As I said, it would be totally understandable if you decided not to venture outside the environs of the hotel, except perhaps to head to one of the private beaches where snorkelling over fish-filled coral reefs is a beautifully relaxing pastime. And, yes, the beer gets delivered to your lounger here, too!
But if you did, you would be missing out on so much of what Egypt has to offer -- and luckily there is an array of excellently priced excursions that you would kick yourself if you missed out on.
We took three; the first was a 40-minute camel ride through the Sinai Desert followed by dinner with the Wadimander Bedouin tribe. When we arrived we were greeted by a multitude of children, fascinated with the 'foreigners' and forbidden by their proud elders to accept gifts or cash from us.
Stargazing with telescopes and a folkloric show of singing and dancing followed; which we watched while smoking those very soothing local shisha pipes. We were assured that there was nothing more than (totally legal) apple flavoured non-tobacco herbal stuff in them. But hey, the jokes were good.
Two days later, we rose at 4am to take a quick plane ride to exotic, mystical Cairo. "He who has not seen Cairo hath not seen the world," said the Tale of the Jewish Physician. "Her soil is gold, her Nile is a marvel; her women are like the black-eyed houris of Paradise ... And how can Cairo be otherwise when she is the Mother of the World?"

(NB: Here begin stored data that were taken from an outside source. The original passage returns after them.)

Relaxed point defects in Si3N4 (P63/m)

Each is one defect in a periodic cell, named by the atoms that it adds and removes. Nearby atoms may have rearranged, and its site needn't be the most stable one. Unless it was free, the lattice is the bulk crystal's, which may come from another functional.

Te in place of one N atom (N47Si36Te, charge +1), loosely relaxed in r2SCAN:
84
Lattice="3.8028 -6.5866 5.8114 -7.6056 0 5.8114 -3.8028 -6.5866 -5.8114" pbc="T T T"
N -2.764 -8.732 -2.189
N -6.166 -6.4 -2.174
N -2.438 -4.602 -2.108
N -1.288 -10.822 -0.842
Si -3.566 -9.304 -0.765
N -8.789 -6.88 -0.793
N -5.107 -8.533 -0.719
N -1.438 -6.75 -0.725
Si -6.177 -5.453 -0.716
Si -1.588 -5.019 -0.67
N -4.804 -4.41 -0.699
N -1.343 -1.953 -0.73
Si -0.909 -10.096 0.728
N -2.621 -8.922 0.733
N -7.523 -8.83 0.725
N -0.048 -8.648 0.742
Si -5.96 -8.117 0.725
Si -8.863 -7.772 0.723
Si -1.389 -7.593 0.746
N -6.159 -6.396 0.732
Si -3.999 -3.906 0.742
N -3.777 -2.197 0.708
Si -2.191 -1.51 0.72
N -2.409 -4.585 0.769
Si -2.516 -12.036 2.213
N -3.89 -11.009 2.17
Si -3.581 -9.317 2.217
N -5.123 -8.545 2.175
N -8.788 -6.863 2.238
N -1.459 -6.745 2.212
Si -6.182 -5.455 2.183
Si 1.391 -5.425 2.171
Si -1.577 -5.017 2.212
N -7.564 -4.392 2.199
N -4.81 -4.414 2.179
N 0.022 -4.37 2.19
Si -7.383 -2.669 2.182
Si 0.258 -2.652 2.162
N -1.329 -1.952 2.16
N -1.289 -10.813 2.3
Si -9.068 -5.153 2.39
N -6.275 -11.28 3.556
Si -7.843 -10.504 3.619
N 0 -8.769 3.625
N -2.801 -8.746 3.65
Si -5.978 -8.118 3.638
Si 1.599 -8.118 3.63
Si -1.391 -7.74 3.637
N -6.161 -6.394 3.644
N 1.403 -6.394 3.612
N -2.433 -4.623 3.643
Si -4.004 -3.931 3.626
N -6.56 -2.171 3.624
N -3.735 -2.242 3.586
Si -2.16 -1.535 3.626
Si -5.11 -1.222 3.588
Si -0.242 -10.472 3.651
N -7.556 -8.815 3.68
Si -8.928 -7.778 3.67
Si -5.266 -11.765 4.869
Si 1.281 -5.446 5.044
N -3.765 -10.987 5.063
Si -3.588 -9.263 5.098
N -5.188 -8.605 5.106
N -1.4 -6.809 5.082
Si -6.213 -5.43 5.083
Si -1.638 -5.1 5.077
N -7.592 -4.378 5.097
N -4.831 -4.396 5.07
N -0.075 -4.406 5.089
Si -7.355 -2.657 5.086
Te -6.956 -11.95 6.542
N -2.774 -8.777 6.54
Si -6.016 -8.105 6.542
Si -1.363 -7.768 6.52
N -6.183 -6.378 6.534
N 1.395 -6.359 6.533
N -2.481 -4.692 6.504
Si -4.018 -3.933 6.521
N -6.513 -2.159 6.529
Si -1.652 -5.128 7.925
N -5.187 -8.593 7.984
N -1.374 -6.833 7.967
N -4.829 -4.399 7.97

Te in place of one N atom (N47Si36Te, charge -1), loosely relaxed in r2SCAN:
84
Lattice="3.8028 -6.5866 5.8114 -7.6056 0 5.8114 -3.8028 -6.5866 -5.8114" pbc="T T T"
Te -3.566 -6.119 -5.11
N -2.417 -4.627 -2.298
N -2.786 -8.678 -2.213
N -6.151 -6.383 -2.204
N -1.333 -10.753 -0.818
Si -3.572 -9.237 -0.754
Si -1.588 -5.049 -0.802
N -5.153 -8.528 -0.743
N -8.694 -6.825 -0.738
N -1.38 -6.778 -0.743
Si -6.167 -5.431 -0.739
N -4.756 -4.42 -0.739
N -1.372 -1.993 -0.72
Si -0.578 -10.409 0.725
N -7.529 -8.835 0.727
N -0.002 -8.785 0.733
N -2.785 -8.732 0.724
Si -5.971 -8.099 0.722
Si -8.856 -7.754 0.727
Si -1.382 -7.701 0.717
N -6.121 -6.373 0.723
N -2.392 -4.615 0.694
Si -3.976 -3.914 0.712
N -3.799 -2.196 0.716
Si -2.226 -1.492 0.72
Si -9.081 -5.089 1.995
Si -2.558 -11.99 2.206
N -3.906 -10.944 2.203
Si -3.585 -9.25 2.195
N -5.162 -8.542 2.182
N -8.706 -6.818 2.193
N -1.384 -6.774 2.173
Si -6.168 -5.438 2.187
Si 1.398 -5.434 2.183
Si -1.573 -5.05 2.164
N -4.768 -4.419 2.164
N 0.024 -4.381 2.186
Si -7.346 -2.657 2.2
Si 0.241 -2.662 2.165
N -1.37 -1.992 2.15
Si -5.463 -11.663 2.256
N -1.314 -10.757 2.271
N -7.492 -4.36 2.257
Si -0.211 -10.485 3.596
N 0.009 -8.766 3.629
N -2.807 -8.683 3.641
Si -5.987 -8.12 3.641
Si 1.603 -8.114 3.639
Si -8.921 -7.735 3.617
Si -1.376 -7.725 3.632
N -6.122 -6.393 3.648
N 1.401 -6.383 3.64
N -2.431 -4.642 3.624
Si -3.996 -3.921 3.622
N -3.76 -2.221 3.596
Si -2.184 -1.52 3.614
Si -5.11 -1.153 3.65
Si -7.833 -10.5 3.672
N -7.57 -8.802 3.665
N -6.558 -2.124 3.661
N -6.258 -11.247 3.757
N -3.701 -10.952 5.026
Si -3.558 -9.25 5.094
N -5.17 -8.594 5.106
N -1.404 -6.784 5.084
Si -6.207 -5.437 5.082
Si 1.241 -5.408 5.067
Si -1.641 -5.073 5.104
N -7.589 -4.391 5.078
N -4.812 -4.407 5.081
N -0.095 -4.347 5.074
Si -7.362 -2.678 5.089
Si -5.298 -11.692 5.276
N -2.767 -8.724 6.549
Si -5.999 -8.127 6.547
Si -1.356 -7.718 6.55
N -6.183 -6.393 6.542
N 1.149 -6.355 6.541
Si -4.009 -3.932 6.547
N -6.491 -2.226 6.533
N -2.469 -4.686 6.571
N -5.157 -8.565 8
N -1.398 -6.791 8.019
N -4.809 -4.419 8.004

Te in place of one N atom (N47Si36Te, atomic moments summing to 0.5 μB), loosely relaxed in r2SCAN:
84
Lattice="3.8028 -6.5866 5.8114 -7.6056 0 5.8114 -3.8028 -6.5866 -5.8114" pbc="T T T"
Te -3.434 -5.892 -5.065
N -2.777 -8.696 -2.203
N -6.16 -6.384 -2.194
N -2.427 -4.619 -2.222
N -1.315 -10.778 -0.828
Si -3.571 -9.251 -0.753
N -8.736 -6.86 -0.755
N -5.138 -8.524 -0.739
N -1.394 -6.768 -0.736
Si -6.173 -5.439 -0.729
Si -1.586 -5.04 -0.749
N -4.778 -4.413 -0.722
N -1.345 -1.948 -0.719
Si -0.667 -10.294 0.729
N -7.512 -8.848 0.723
N -2.748 -8.778 0.726
N -0.016 -8.729 0.737
Si -5.96 -8.106 0.723
Si -8.836 -7.785 0.724
Si -1.395 -7.665 0.728
N -6.142 -6.384 0.725
N -2.4 -4.6 0.723
Si -3.988 -3.912 0.725
N -3.792 -2.196 0.714
Si -2.217 -1.503 0.72
N -1.344 -1.958 2.148
Si -2.548 -11.996 2.213
N -3.903 -10.962 2.189
Si -3.582 -9.266 2.199
N -5.149 -8.541 2.183
N -8.732 -6.851 2.203
N -1.404 -6.764 2.187
Si -6.181 -5.446 2.183
Si 1.392 -5.426 2.175
Si -9.103 -5.131 2.15
Si -1.574 -5.04 2.182
N -7.537 -4.377 2.225
N -4.793 -4.415 2.171
N 0.022 -4.372 2.186
Si -7.365 -2.664 2.191
Si 0.252 -2.656 2.163
N -1.314 -10.76 2.289
Si -7.837 -10.503 3.65
Si -0.224 -10.474 3.623
N 0.012 -8.764 3.634
N -2.804 -8.704 3.646
Si -5.985 -8.117 3.64
Si 1.605 -8.105 3.637
Si -8.92 -7.755 3.641
Si -1.379 -7.729 3.634
N -6.144 -6.392 3.645
N 1.401 -6.379 3.628
N -2.433 -4.639 3.63
Si -3.999 -3.928 3.622
N -3.746 -2.232 3.588
N -6.556 -2.146 3.642
Si -2.173 -1.521 3.616
Si -5.106 -1.185 3.622
N -6.268 -11.272 3.683
N -7.563 -8.811 3.672
N -3.732 -10.968 5.039
Si -5.3 -11.73 5.116
Si -3.572 -9.255 5.093
N -5.179 -8.598 5.106
N -1.391 -6.793 5.086
Si -6.212 -5.432 5.08
Si 1.248 -5.411 5.052
Si -1.639 -5.084 5.093
N -7.59 -4.38 5.083
N -4.819 -4.404 5.076
N -0.09 -4.361 5.082
Si -7.354 -2.667 5.088
N -2.772 -8.747 6.545
Si -6.002 -8.11 6.544
Si -1.364 -7.74 6.537
N -6.185 -6.383 6.537
N 1.282 -6.349 6.535
N -2.474 -4.7 6.547
Si -4.009 -3.944 6.536
N -6.491 -2.198 6.532
N -5.17 -8.572 7.995
N -1.379 -6.808 7.998
Si -1.656 -5.099 8.013
N -4.816 -4.412 7.99

Te in place of one N atom (N47Si36Te, charge -3), loosely relaxed in r2SCAN:
84
Lattice="3.8028 -6.5866 5.8114 -7.6056 0 5.8114 -3.8028 -6.5866 -5.8114" pbc="T T T"
Te -3.62 -6.413 -5.243
N -2.783 -8.698 -2.212
N -6.12 -6.39 -2.213
N -2.457 -4.643 -2.246
N -8.648 -6.856 -0.809
Si -1.617 -5.068 -0.807
N -1.168 -10.76 -0.698
Si -3.573 -9.219 -0.744
N -5.176 -8.542 -0.733
N -1.416 -6.784 -0.744
Si -6.163 -5.427 -0.749
N -4.773 -4.396 -0.717
N -1.402 -2.074 -0.733
N -7.576 -8.796 0.735
N -2.82 -8.697 0.727
N -0.01 -8.704 0.742
Si -6.014 -8.09 0.727
Si -8.971 -7.702 0.717
Si -1.393 -7.712 0.71
N -6.144 -6.363 0.717
N -2.411 -4.626 0.715
Si -3.993 -3.909 0.732
N -3.789 -2.187 0.723
Si -2.19 -1.486 0.723
Si -0.139 -10.475 0.889
Si -9.345 -4.934 1.812
Si -2.484 -11.968 2.195
N -3.871 -10.945 2.195
Si -3.59 -9.243 2.185
N -5.175 -8.536 2.184
N -8.766 -6.751 2.184
N -1.413 -6.776 2.175
Si -6.292 -5.41 2.17
Si 1.422 -5.43 2.211
Si -1.581 -5.062 2.173
N -4.828 -4.416 2.175
N 0.017 -4.42 2.218
N -7.62 -4.321 2.16
Si 0.248 -2.711 2.168
Si -7.379 -2.64 2.187
N -1.385 -2.065 2.168
Si -5.439 -11.653 2.253
N -1.231 -10.783 2.269
Si -0.198 -10.477 3.616
N -7.574 -8.775 3.65
N -2.808 -8.682 3.636
N 0.005 -8.745 3.643
Si -6 -8.095 3.641
Si -8.934 -7.696 3.587
Si -1.38 -7.717 3.627
N -6.158 -6.368 3.64
N -2.43 -4.643 3.635
Si -4.009 -3.944 3.622
N -3.762 -2.248 3.57
Si -2.19 -1.536 3.612
Si -5.111 -1.181 3.621
N -6.222 -11.23 3.749
Si -7.804 -10.484 3.724
Si 1.602 -8.096 3.653
N 1.43 -6.359 3.682
N -6.558 -2.159 3.653
N -3.692 -10.95 4.997
Si -3.567 -9.25 5.088
N -5.165 -8.552 5.107
N -1.412 -6.771 5.081
Si -6.212 -5.43 5.089
Si 1.352 -5.355 5.115
Si -1.608 -5.053 5.109
N -7.611 -4.423 5.052
N -4.799 -4.425 5.088
N -0.041 -4.337 5.078
Si -7.368 -2.721 5.088
Si -5.265 -11.748 5.249
N -2.768 -8.715 6.539
Si -1.349 -7.715 6.537
N 1.147 -6.348 6.55
N -6.432 -2.444 6.536
Si -6.018 -8.097 6.558
N -6.163 -6.358 6.554
N -2.45 -4.639 6.571
Si -4.023 -3.896 6.567
N -5.141 -8.47 8.011
N -1.413 -6.792 8.003
N -4.781 -4.424 8.045

Te in place of one N atom (N47Si36Te, charge -2, atomic moments summing to 0.5 μB), loosely relaxed in r2SCAN:
84
Lattice="3.8028 -6.5866 5.8114 -7.6056 0 5.8114 -3.8028 -6.5866 -5.8114" pbc="T T T"
Te -3.61 -6.295 -5.374
N -2.437 -4.642 -2.281
N -2.791 -8.686 -2.211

We sailed down the 'marvellous' Nile, ate lunch in Betek restaurant on the West Bank, saw the optimistic revolutionaries holding court at Tahrir Square and spent an extraordinary few hours examining a few of the thousands of treasures at the Egyptian Museum.
Later, it was on to the Pyramids at Giza where the experience of climbing, down, down into the core of the third pyramid (Menkaure) was worth the entire visit.
We declined the usual visit to a papyrus factory in favour of tea and peach shisha at the local tea shop. There was a lot of laughing. It was the text one of our group received saying it was a miserably rainy Monday in Dublin that set us all off.
And our last excursion was laugh-out-loud, thrill-a-minute territory: An hour and a half spent buggy driving in the Sinai Desert with a stop-off for more tea in another Bedouin tent.
The last night was spent in the fabulously trashy Na'ama Bay (oh, the irony) tourist area (an hourly shuttle takes Hilton guests there). Succulent fish and excellent local wine was served at the Buddha Restaurant and we enjoyed great views of this neon village set in the middle of the Sinai Desert from the balcony of the Camel Bar where, yes, we indulged in a last shisha pipe. Still raining at home? Oh, how we laughed.
So do your bit for democracy and justice -- support the revolution; spend a luxurious week at the Hilton in sunny Sharks Bay and I promise, you too will be laughing all the way home.